Work order 1: According to the text on adventure travel, what is the author's favorite aspect of adventure?
Work order 2: Check each statement against the text on adventure travel and reply yes or no, quoting the words that decide it: (a) Big trips come to a gradual end. (b) The author always has another trip on the backburner. (c) The author regards adventure travel as a source of enlightenment.

Excerpt provided:
My favorite aspect of adventure is the preparation. The physical training as well as figuring out and tweaking the gear, the food, the route gives me a great sense of purpose. I’m a big fan of messing with the status quo. Trying new things keeps me focused on the goal. Big trips always end abruptly; one minute you’re one hundred percent in the moment, the next you’re finished. I find that in the days following a trip I have extra time on my hands, the time I had spent preparing is now open. With that open time comes a loss of a sense of purpose. In order to mitigate this loss of purpose I always have another trip, another adventure on the backburner. Folks who know me know that within days of completing one outing I’ll be sending texts and emails drumming up interest in the next big thing. I’ve also realized that while adventure travel might render a sense of purpose it is not a source of enlightenment.

Given information:

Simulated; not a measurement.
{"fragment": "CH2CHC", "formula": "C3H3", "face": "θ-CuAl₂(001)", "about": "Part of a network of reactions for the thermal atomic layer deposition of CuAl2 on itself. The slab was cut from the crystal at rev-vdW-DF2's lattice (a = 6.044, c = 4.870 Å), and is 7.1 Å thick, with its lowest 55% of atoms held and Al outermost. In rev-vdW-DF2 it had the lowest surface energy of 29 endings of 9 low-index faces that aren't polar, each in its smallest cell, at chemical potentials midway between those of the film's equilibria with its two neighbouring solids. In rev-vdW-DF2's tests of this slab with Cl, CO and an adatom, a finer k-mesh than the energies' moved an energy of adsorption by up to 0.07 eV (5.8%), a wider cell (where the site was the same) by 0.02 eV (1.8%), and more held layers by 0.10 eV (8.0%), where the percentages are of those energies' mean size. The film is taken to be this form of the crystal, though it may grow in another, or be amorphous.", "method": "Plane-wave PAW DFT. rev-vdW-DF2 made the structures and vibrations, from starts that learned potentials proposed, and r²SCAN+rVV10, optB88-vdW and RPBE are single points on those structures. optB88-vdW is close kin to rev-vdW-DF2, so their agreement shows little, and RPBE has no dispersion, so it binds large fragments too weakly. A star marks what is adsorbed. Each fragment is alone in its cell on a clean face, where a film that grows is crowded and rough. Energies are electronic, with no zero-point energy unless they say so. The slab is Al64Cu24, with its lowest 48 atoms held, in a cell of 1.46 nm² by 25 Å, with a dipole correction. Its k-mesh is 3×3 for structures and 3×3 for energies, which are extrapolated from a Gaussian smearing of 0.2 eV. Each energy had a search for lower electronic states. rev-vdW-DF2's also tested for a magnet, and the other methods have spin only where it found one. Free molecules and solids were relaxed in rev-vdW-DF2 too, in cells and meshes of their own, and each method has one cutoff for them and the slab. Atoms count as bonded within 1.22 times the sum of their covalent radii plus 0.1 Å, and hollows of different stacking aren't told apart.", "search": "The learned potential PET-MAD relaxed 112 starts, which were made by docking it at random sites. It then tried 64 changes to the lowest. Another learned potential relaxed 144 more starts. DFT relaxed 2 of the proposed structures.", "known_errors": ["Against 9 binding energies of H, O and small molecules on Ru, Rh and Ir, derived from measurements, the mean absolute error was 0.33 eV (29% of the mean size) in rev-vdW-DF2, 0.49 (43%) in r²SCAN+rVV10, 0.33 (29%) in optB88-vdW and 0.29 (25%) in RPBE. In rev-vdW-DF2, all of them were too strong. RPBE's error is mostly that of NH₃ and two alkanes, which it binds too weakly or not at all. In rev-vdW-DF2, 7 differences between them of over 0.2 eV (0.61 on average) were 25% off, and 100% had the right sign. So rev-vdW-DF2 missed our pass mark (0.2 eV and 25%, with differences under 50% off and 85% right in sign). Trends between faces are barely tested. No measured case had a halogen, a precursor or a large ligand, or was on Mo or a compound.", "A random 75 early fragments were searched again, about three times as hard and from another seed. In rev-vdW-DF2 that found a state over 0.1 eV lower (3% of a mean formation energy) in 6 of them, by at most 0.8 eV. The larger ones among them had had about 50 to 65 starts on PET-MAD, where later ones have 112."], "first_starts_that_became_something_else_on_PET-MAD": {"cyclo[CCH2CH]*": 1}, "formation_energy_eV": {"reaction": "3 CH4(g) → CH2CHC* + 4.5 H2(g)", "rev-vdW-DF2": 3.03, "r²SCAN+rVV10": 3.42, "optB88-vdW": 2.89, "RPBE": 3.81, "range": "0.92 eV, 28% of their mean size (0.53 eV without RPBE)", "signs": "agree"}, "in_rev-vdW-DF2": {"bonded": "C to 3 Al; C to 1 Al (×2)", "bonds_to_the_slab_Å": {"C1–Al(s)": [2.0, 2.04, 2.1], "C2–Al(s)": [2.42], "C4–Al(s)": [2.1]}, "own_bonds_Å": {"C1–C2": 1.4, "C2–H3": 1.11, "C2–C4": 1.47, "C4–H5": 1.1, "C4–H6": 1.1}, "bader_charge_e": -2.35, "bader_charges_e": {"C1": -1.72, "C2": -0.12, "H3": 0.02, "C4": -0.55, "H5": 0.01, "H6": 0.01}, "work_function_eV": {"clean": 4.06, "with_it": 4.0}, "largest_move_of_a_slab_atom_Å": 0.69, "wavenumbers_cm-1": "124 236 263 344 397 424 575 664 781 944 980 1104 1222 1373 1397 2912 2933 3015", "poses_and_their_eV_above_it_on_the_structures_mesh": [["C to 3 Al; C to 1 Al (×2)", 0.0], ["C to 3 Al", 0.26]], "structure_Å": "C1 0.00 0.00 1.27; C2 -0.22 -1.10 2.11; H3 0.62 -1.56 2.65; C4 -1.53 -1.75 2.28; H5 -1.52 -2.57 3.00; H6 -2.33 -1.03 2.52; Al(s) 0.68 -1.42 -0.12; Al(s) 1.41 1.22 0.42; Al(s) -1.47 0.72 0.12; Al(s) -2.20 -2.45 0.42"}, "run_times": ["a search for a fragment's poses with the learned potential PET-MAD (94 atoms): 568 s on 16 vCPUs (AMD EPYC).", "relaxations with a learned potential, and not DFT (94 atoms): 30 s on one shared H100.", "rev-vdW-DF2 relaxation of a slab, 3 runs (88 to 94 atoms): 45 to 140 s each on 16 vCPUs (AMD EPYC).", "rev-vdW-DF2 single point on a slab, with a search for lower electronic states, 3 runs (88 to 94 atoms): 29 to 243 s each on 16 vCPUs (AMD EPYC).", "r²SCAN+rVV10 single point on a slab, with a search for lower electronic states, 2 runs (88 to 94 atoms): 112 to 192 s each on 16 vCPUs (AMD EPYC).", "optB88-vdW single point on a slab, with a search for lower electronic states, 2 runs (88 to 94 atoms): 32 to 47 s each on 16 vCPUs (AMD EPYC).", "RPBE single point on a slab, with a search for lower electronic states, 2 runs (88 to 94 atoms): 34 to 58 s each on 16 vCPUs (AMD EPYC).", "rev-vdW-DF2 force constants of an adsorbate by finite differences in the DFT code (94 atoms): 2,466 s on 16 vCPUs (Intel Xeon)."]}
---
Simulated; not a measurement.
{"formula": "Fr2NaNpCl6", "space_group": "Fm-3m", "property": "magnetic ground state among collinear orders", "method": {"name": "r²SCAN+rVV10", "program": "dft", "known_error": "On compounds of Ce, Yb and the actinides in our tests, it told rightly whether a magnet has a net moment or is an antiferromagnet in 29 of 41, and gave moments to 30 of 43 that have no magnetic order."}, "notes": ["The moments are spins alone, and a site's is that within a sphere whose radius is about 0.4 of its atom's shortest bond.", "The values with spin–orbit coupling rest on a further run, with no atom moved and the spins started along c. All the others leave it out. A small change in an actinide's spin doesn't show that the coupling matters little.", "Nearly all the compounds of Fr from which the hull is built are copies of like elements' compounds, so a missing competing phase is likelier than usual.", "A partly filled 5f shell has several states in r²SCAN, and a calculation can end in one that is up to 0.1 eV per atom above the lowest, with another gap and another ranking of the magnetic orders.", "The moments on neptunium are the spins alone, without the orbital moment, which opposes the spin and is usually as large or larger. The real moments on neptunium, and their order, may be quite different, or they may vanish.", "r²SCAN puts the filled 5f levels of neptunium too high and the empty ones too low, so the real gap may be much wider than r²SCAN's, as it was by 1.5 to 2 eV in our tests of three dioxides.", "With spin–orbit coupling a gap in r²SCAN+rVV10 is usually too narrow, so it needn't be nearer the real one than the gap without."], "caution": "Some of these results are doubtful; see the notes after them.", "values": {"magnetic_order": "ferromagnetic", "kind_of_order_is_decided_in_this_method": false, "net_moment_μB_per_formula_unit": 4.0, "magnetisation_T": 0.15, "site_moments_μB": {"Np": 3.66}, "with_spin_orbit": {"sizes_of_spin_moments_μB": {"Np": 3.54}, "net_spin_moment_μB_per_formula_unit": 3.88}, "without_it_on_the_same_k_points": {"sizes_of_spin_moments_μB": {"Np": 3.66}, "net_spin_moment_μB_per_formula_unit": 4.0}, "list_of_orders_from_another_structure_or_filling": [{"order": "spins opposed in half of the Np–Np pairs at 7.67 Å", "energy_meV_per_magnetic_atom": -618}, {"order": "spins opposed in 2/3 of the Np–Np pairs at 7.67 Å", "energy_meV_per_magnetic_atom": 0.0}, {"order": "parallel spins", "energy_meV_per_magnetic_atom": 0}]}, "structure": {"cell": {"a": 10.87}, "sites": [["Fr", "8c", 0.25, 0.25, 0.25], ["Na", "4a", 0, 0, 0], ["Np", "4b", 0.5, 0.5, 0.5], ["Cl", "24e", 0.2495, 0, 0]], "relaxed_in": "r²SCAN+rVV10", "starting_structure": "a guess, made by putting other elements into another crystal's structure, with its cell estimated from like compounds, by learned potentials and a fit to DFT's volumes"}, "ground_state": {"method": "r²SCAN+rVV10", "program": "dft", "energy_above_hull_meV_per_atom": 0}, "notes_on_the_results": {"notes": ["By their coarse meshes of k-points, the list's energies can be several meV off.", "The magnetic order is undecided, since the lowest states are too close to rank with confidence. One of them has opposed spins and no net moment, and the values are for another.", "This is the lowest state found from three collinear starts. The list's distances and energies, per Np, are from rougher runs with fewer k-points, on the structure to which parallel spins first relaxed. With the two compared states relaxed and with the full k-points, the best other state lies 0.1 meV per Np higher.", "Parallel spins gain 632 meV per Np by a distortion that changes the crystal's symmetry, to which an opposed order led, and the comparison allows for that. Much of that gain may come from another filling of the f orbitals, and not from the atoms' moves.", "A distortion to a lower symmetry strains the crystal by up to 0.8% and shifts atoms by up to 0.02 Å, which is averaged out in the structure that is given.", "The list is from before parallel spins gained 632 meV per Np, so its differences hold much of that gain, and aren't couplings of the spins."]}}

Expected output 1: The preparation.

Expected output 2:
(a) No: "Big trips always end abruptly"
(b) Yes: "I always have another trip, another adventure on the backburner"
(c) No: "it is not a source of enlightenment"